The Burmese Engineer
In the 25 years that I was sailing on or managing ships, I have sailed with a Burmese guy only once – his name was ‘Pe’ and he was a third engineer on a ship that I was Chief Engineer on. A nice hardworking and friendly chap. Always ready to lend a hand whenever required. His only problem was sometimes – maybe once a month, he would get totally sozzled. In that condition, he would be out of action for a day or two and then back to normal. Those were the days when shippies were – well shippies and this was possible. Nowadays, on most ships, drinking even a beer is a big problem.
His stories of Burma were hilarious. It seems, at least in those days, there was petrol rationing. Every car would get a ‘petrol ration card’ which entitled the car to get x amount of litres of petrol per week. So, the best investment in those days was to buy an old car and promptly sell off everything in it, including the engine, except the wheels, steering wheel and the seats!
The trick was to tow the car to the nearest petrol station every week and push it for the last hundred feet or so.
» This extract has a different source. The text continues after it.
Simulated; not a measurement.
{"formula": "NbSeI3", "space_group": "C2/c", "property": "spin–orbit splittings at the band edges", "method": {"name": "r²SCAN with spin–orbit coupling", "program": "dft", "known_error": "In our tests on 11 semiconductors with no atom heavier than tellurium, r²SCAN's split-off energies were typically 5% under the measured ones (in Carrier and Wei, arXiv:cond-mat/0403409), while its gaps are usually too narrow, and its spin splittings have had only one test against measurement (Sakano et al., arXiv:1205.3005)."}, "notes": ["The bands, and so the gap, were made self-consistent with spin–orbit coupling, with no atom moved.", "The crystal has an inversion, which with time reversal keeps every level twofold, so no band's spins are split.", "Coordinates of k are in the reciprocal axes of the conventional cell."], "caution": "The crystal's structure or ground state is in some doubt; see the notes after the results.", "structure": {"cell": {"a": 7.122, "b": 14.005, "c": 13.749, "beta": 99.65}, "sites": [["Nb", "8f", 0.0678, 0.0611, 0.1568], ["Se", "8f", 0.1541, 0.1919, 0.2952], ["I", "8f", 0.1263, 0.3525, 0.9088], ["I", "8f", 0.1564, 0.1015, 0.5338], ["I", "8f", 0.2551, 0.0555, 0.8085]], "relaxed_in": "r²SCAN+rVV10", "starting_structure": "a calculated one from the Materials Project"}, "values": {"r²SCAN_gap_without_the_coupling_eV": 0.89, "r²SCAN_gap_with_the_coupling_eV": 0.88, "valence_top_at": "near k = (0, 0.92, 0)", "conduction_bottom_at": "near k = (0.6, 0.02, −0.04)", "valence_spin_splitting_meV": 0, "valence_spin_splitting_coefficient_α_eV_Å": 0, "conduction_spin_splitting_meV": 0, "conduction_spin_splitting_coefficient_α_eV_Å": 0}, "ground_state": {"method": "r²SCAN+rVV10", "program": "dft", "energy_above_hull_meV_per_atom": 2, "magnetic_order": "none"}, "notes_on_the_results": {"notes": ["Without the coupling, neither edge is a threefold level that lies clear of the other bands, so no split-off energy is given.", "The remaining notes are on the crystal's structure and ground state.", "At its size, the gap in r²SCAN+rVV10 is typically 20 to 40% too narrow, by our tests, and can be under half the real one."]}, "run_times": {"this_property": ["r²SCAN single point (20 atoms, 16 k-points): 16 s on 4 vCPUs (AMD EPYC).", "r²SCAN single point (20 atoms, 75 k-points): 14 s on 16 vCPUs (AMD EPYC).", "r²SCAN single point with band energies, 3 runs (20 atoms, 40 k-points): from 15 s (bands at 15 k-points) to 29 s (bands at 66 k-points) on 16 vCPUs, summing to 63 s.", "r²SCAN+SOC single point with band energies (20 atoms, 24 k-points, with a search for the band edges over many further k-points): 41 s on 16 vCPUs (AMD EPYC).", "Together these used 33 vCPU-minutes."]}}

Show the ration card and get your quota of fuel for something like 2 ‘chaats’. Then push it out for another 100 feet or so, where there were guys waiting and sell it for sometimes as much as 15 chaats a litre!!
Until the government put a spanner in the works by declaring that cars over 15 years old should be compulsorily scrapped! The business didn’t stop, but the maths got complicated with calculations for life remaining, etc, etc becoming a factor in the price of a car.
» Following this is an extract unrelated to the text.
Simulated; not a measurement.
{"formula": "Ca5Pt3", "space_group": "I4/mcm", "property": "surface energy and work function", "of": {"face": "(1 1 0)", "terminations": ["Ca2Pt2, with 2 Ca at 1.66 Å beneath it as cut", "2 Ca, with Pt at 0.85 Å beneath it as cut"]}, "method": {"name": "r²SCAN on a slab", "program": "dft", "known_error": "In our r²SCAN tests, work functions were 0.2 eV too low on average and up to 0.7 (37 faces of 16 crystals), and five elements' mean surface energies within 21% of measurement; compounds' are untested."}, "notes": ["The surface stress is rough: in our test on one face of a metal, it went from 0.8 to 1.9 N/m with the mesh and the thickness.", "The cut breaks 20.8 Ca–Ca (3.32 to 3.74 Å) and 20.8 Ca–Pt (2.91 to 3.45 Å) bonds per nm², for the two new faces together.", "The slab's two sides differ, so its energy and stress are their means, and any pair of numbers is in the order of the terminations.", "The slab is bare and stoichiometric. A learned potential (PET-OMat) chose its cut and starting positions, from which r²SCAN relaxed it, with its middle held. A reconstruction may have been missed, and no other thickness was tried.", "The values leave out spin–orbit coupling."], "caution": "The crystal's structure or ground state is in some doubt; see the notes after the results.", "structure": {"cell": {"a": 11.405, "c": 5.957}, "sites": [["Ca", "4b", 0, 0.5, 0.25], ["Ca", "16k", 0.0833, 0.2107, 0], ["Pt", "4a", 0, 0, 0.25], ["Pt", "8h", 0.1553, 0.6553, 0]], "relaxed_in": "r²SCAN", "starting_structure": "a calculated one from the Materials Project", "slab": {"atoms": 32, "thickness_A": 16.1, "surface_cell": {"a": 5.96, "b": 8.6, "gamma": 69.7}}}, "values": {"mean_surface_energy_J_per_m2": 0.9, "work_function_eV": [3.32, 2.76], "mean_tensile_surface_stress_averaged_over_directions_N_per_m": 0.0, "outer_atoms_move_out_from_slab_middle_A": [{"Pt": -0.37, "Ca": -0.05}, {"Ca": -0.01}]}, "ground_state": {"method": "r²SCAN", "program": "dft", "energy_above_hull_meV_per_atom": 33, "magnetic_order": "none"}, "notes_on_the_results": {"notes": ["Another cut of this face gives 0.91 J/m², as the mean of its two sides.", "Another cut of this face gives 0.87 J/m².", "The remaining notes are on the crystal's structure and ground state.", "Another structure of this formula, one built by analogy with a form of Ca₅Zn₃, in space group I4/mcm too but with its atoms arranged differently, lies 26 meV per atom below the crystal."]}, "run_times": {"this_property": ["The learned potential PET-OMat, first guess at the structure, which DFT may not use (16 atoms): 10 s on 4 vCPUs (Intel Xeon).", "The learned potential PET-OMat, screening and relaxations of candidate slabs, 3 runs (at most 112 atoms): from 78 s (1 face) to 6.8 min (12 faces) on 16 vCPUs (AMD EPYC), summing to 9.8 min.", "r²SCAN relaxation in a fixed cell, 6 runs (cell with vacuum): from 40 s (32 atoms, 28 k-points, 4 steps) to 4.0 min (64 atoms, 20 k-points, 6 steps) on 16 vCPUs (AMD EPYC), summing to 11 min.", "r²SCAN single point, 11 runs: from 53 s (32 atoms, 50 k-points, cell with vacuum) to 2.8 min (64 atoms, 35 k-points, cell with vacuum) on 16 vCPUs (AMD EPYC), summing to 16 min.", "Together these used 9.9 vCPU-hours.", "These runs were for 6 cuts of its faces together."]}}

Anyway, Pe got a message one fine day that his wife had delivered a baby boy. He was overjoyed. There was a huge party. Champagne flowed. Pe got drunk and danced through the night. All well.
Then, after a few days, I heard a commotion in the TV room – the place where guys met in the evenings to have a drink and watch some TV. I walked in and Pe had a large knife in his hand and was having an argument with some of the crew members. As I intervened to cool things down, Pe suddenly turned around and held the knife point to my stomach, asking me “How would you like it if someone were to hold a knife against you?”
Well, I was a little bit scared at that time. I knew Pe wasn’t the type to stab someone. But the fact that he was totally drunk got me worried a bit. He said he wanted to get off the ship in the next port and I promised him that I would do that. “You have no authority to promise that!” he said and he was correct.
My wife was also there and she started sobbing.
I called for the Captain. He was a good friend and very experienced in handling people. In such a situation, a wrong word or tone of voice would really be disastrous.
The Captain walked into the TV room and straight away asked Pe to come with him to his office to discuss matters. Pe got a bit confused and forgetting all about me, started walking with the Captain. Somewhere along the way, the cook took the knife away from him. That was the last we all saw of Pe till the next day. After sobering down, he came on duty and seeing me there, started apologising profusely to me and my wife.
After a few days, he got off the ship.
Discussing the incident with the Captain over a beer one day, I came to know the true cause of Pe’s behaviour.
It seems after the celebrations of becoming a father of a bonny son, he sat down one day and calculated the no. of months, etc and the timing didn’t match!